ASSIGNMENT:
Which people does the California headlines text below mention by both first and last name? List all of them.

Flap’s California Morning Collection: September 23, 2011


Howard Jarvis, chief sponsor of the controversial Proposition 13, signals victory as he casts his own vote at the Fairfax-Melrose precinct –  June 1978

Photo Courtesy of the Los Angeles Times

The California Legislature is not in session and Governor Jerry Brown is continuing to sign or veto bills passed more than a week ago. The deadline for action on the legislation is October 9.

On to today’s California headlines:

Prop. 13 still highly popular, poll finds

Occasional rumblings around the Capitol about changing Proposition 13 aren’t likely to amount to much anytime soon: The landmark tax-limiting measure is about as widely popular today as when it passed in 1978, according to a new Field Poll.

By a greater than 2-to-1 ratio, with 63 percent support, California voters would endorse the measure if it were up for a vote again today, according to the poll.

“It’s still the third rail of California politics,” poll director Mark DiCamillo said. “It’s really an untouchable. Tinkering with Proposition 13 would probably be done at a politician’s own peril.”

Approved by a 65 percent to 35 percent margin 33 years ago, Proposition 13 drastically reduced property taxes and made it more difficult for lawmakers to raise taxes in general.

The level of support slipped slightly in later years, from as low as 50 percent in 1991 to 57 percent in 2008, and politicians seeking to raise revenue in a withering economy occasionally considered trying to change it.

The poll suggests how difficult that might be: Though support among Republicans is greatest, majorities of Democrats, Republicans and independent voters all support the measure, as do majorities of both renters and homeowners, regardless of how long ago they bought their homes.

But a plurality of California voters for the first time since the proposition’s passage not only support the measure but oppose amending it to permit commercial property owners to be taxed at a higher rate. By a 50 percent to 41 percent margin, voters oppose such a change, according to the poll.

Study supports bill to end fingerprints for food stamp recipients

A new study provides support for a bill on Gov. Jerry Brown’s desk that would stop the state’s policy of fingerprinting food stamp recipients.

California’s policy is meant to deter fraud, but it keeps people from seeking aid and creates high administrative costs, according to a study this month by the Public Policy Institute of California.

Participation in California’s food stamp program, CalFresh, is much lower than in other states but would rise about 7 percent if the state stopped fingerprint requirements. The state’s administrative costs for the program, which are some of the highest in the country, would drop about 13 percent, according to the study.

Legislation eliminating the fingerprinting process – AB 6 by Assemblyman Felipe Fuentes, D-Arleta – is waiting for Brown’s signature. It passed the Legislature despite opposition from Republicans, who argued that the requirement deters fraud, making it harder to get food stamps from multiple jurisdictions or using multiple identities.

SUPPLIED DATA:
First-principles data

Formula  Space group  System  Theory  Remark  Result  observed
Al3 O6 Y1  R-3, no. 148  -  MACE-MPA-0 (machine-learned potential)  -  stiffness matrix element C44 66.61 GPa; Poisson's ratio (Hill) 0.260; vL (polycrystal) 8.655 km s⁻¹; shear sound speed (polycrystalline) 4.932 km s⁻¹; Debye temperature from elastic constants 739.4 K  -
C6 Cl4 Ru2 Te6  C2/m, no. 12  under 2 GPa  DD-RSH-CAM  -  calculated lowest direct bandgap 2.077 eV  -
B1 Fe1  P-6m2, no. 187  +1.5% uniaxial strain parallel to [1-100]  MACE-MPA-0 (machine-learned potential)  -  mean atomic volume 8.3 A^3/atom  unstrained B1 Fe1 (Pnma): volume 8.23 Å³/atom (300 K, diffraction)
Al1 Cu1 S2  P42/m, no. 84  -  DFT (r2SCAN)  -  harmonic mean of the directional hole effective masses 1.153 m0; VRH shear modulus G 8.08 GPa; aggregate Young's modulus Y (VRH) 20.30 GPa; stiffness matrix element C11 21.35 GPa; stiffness matrix element C12 4.49 GPa  Al1 Cu1 S2 (I-42d): hole mass 1.1 m_e (single crystal, heavy holes, topmost valence band V1, from exciton translation mass 1.0-1.3, exciton reflectivity analysis)
C7H9NO2Se  P1, no. 1  -  HSE06+D3  -  calculated lowest direct bandgap 5.221 eV  -
Rh4Zn3As  I4/mmm  -  DFT (r2SCAN)  -  E_form -0.48 eV per atom  -
O4 Si1 Sn1  P321, no. 150  -  WC  doubtful: it includes the strain energy of another functional's geometry  energy relative to the P63 ordering 2.112 meV per atom  -
C3 Ta2 Zr1  I4/mmm, no. 139  -2.4% uniaxial strain parallel to [100]  DFT (r2SCAN)  -  DOS near EF (about ±0.2 eV) 0.286 states/eV per atom; strain energy Es 10.75 meV per atom; tension-positive uniaxial stress -12.24 GPa  -
Rh3NiCu2  P4mm  -  r²SCAN-L  doubtful: it includes the strain energy of another functional's geometry  E_form 0.05 eV per atom  -
C1 Hf4 N1  I-4m2, no. 119  -  MACE-MPA-0 (machine-learned potential)  -  compression modulus 170 GPa  -
Mo2GaC MAX phase  P63/mmc  -1.6% uniaxial strain along [0001]  MS0  -  DOS near EF (about ±0.2 eV) 0.525 states/eV per atom; strain energy Es -0.624 meV per atom; tension-positive uniaxial stress -2.727 GPa  -
Fe2 Mn3 Pd1  P3m1, no. 156  lattice fixed to that of Mn3Fe2Ni  PET-OMat-S (machine-learned potential)  -  stiffness matrix element C44 90.29 GPa; Poisson's ratio (Hill) 0.273; vL (polycrystal) 6.122 km s⁻¹; shear sound speed (polycrystalline) 3.423 km s⁻¹; Debye temperature from elastic constants 511.3 K  -
Fe4Co4PtNi  Amm2  at 15 GPa  DFT (PBEsol)  -  total magnetic moment per atom 1.55 μ_B/atom  -
Ti  P6/mmm, no. 191  +1% strain along [0001], no Poisson relaxation  HSE12s  -  calculated bandgap energy 0.00 eV  unstrained Ti (P63/mmc): band gap 0 eV (a metal, no gap)
Hf1 La2 Mg1 O6  R-3, no. 148  -  SevenNet-l3i5 (machine-learned potential)  -  lowest zone-center optical phonon frequency (negative if imaginary) -40.61 cm^-1  -
AgInSeS  R3m  -  PET-OMAD-S (machine-learned potential)  -  E_form -0.35 eV per atom  -
Se2 Te4 V3  P3m1, no. 156  lattice fixed to that of Mo3Se2Te4  HSE06+D3(BJ)  -  calculated bandgap energy 0.00 eV  -
Bi2 Ge3 S3 Te3  R3m, no. 160  -  r²SCAN+SOC  -  calculated bandgap energy 0.00 eV  -
Cu2Sb-type MnAlGe  P4/nmm, no. 129  ε_biax = -0.75% in the (001) plane  HISS  -  calculated bandgap energy 0.00 eV  unstrained MnAlGe (P4/nmm): band gap 0 eV (metallic, no gap)
As1 Ca2 Cs2 P1  P4mm, no. 99  lattice fixed to that of Cs2Sr2PAs  DFT (r2SCAN)  -  VRH shear modulus G 9.41 GPa; aggregate Young's modulus Y (VRH) 22.86 GPa; stiffness matrix element C11 36.28 GPa; stiffness matrix element C12 -0.60 GPa; stiffness matrix element C13 7.20 GPa  -
Ag1 Al3 Ni1  Cm, no. 8  -  OFR2  doubtful: it includes the strain energy of another functional's geometry  E_form -0.20 eV per atom  -
Hf1 O6 Sn1 Sr2  Fm-3m, no. 225  under 10 GPa  DFT (LDA)  -  calculated lowest direct bandgap 4.498 eV  -
Co2 Fe1 Ni2 Pt1  Amm2, no. 38  ordered Amm2 structure with 57% unlike-atom pairs  OFR2  -  total magnetic moment per atom 1.32 μ_B/atom  -
B4 Zr5  R-3m, no. 166  -  DFT (r2SCAN)  -  E_form -0.44 eV per atom  -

ANSWER TO THIS PROBLEM:
Howard Jarvis, Jerry Brown, Mark DiCamillo, Felipe Fuentes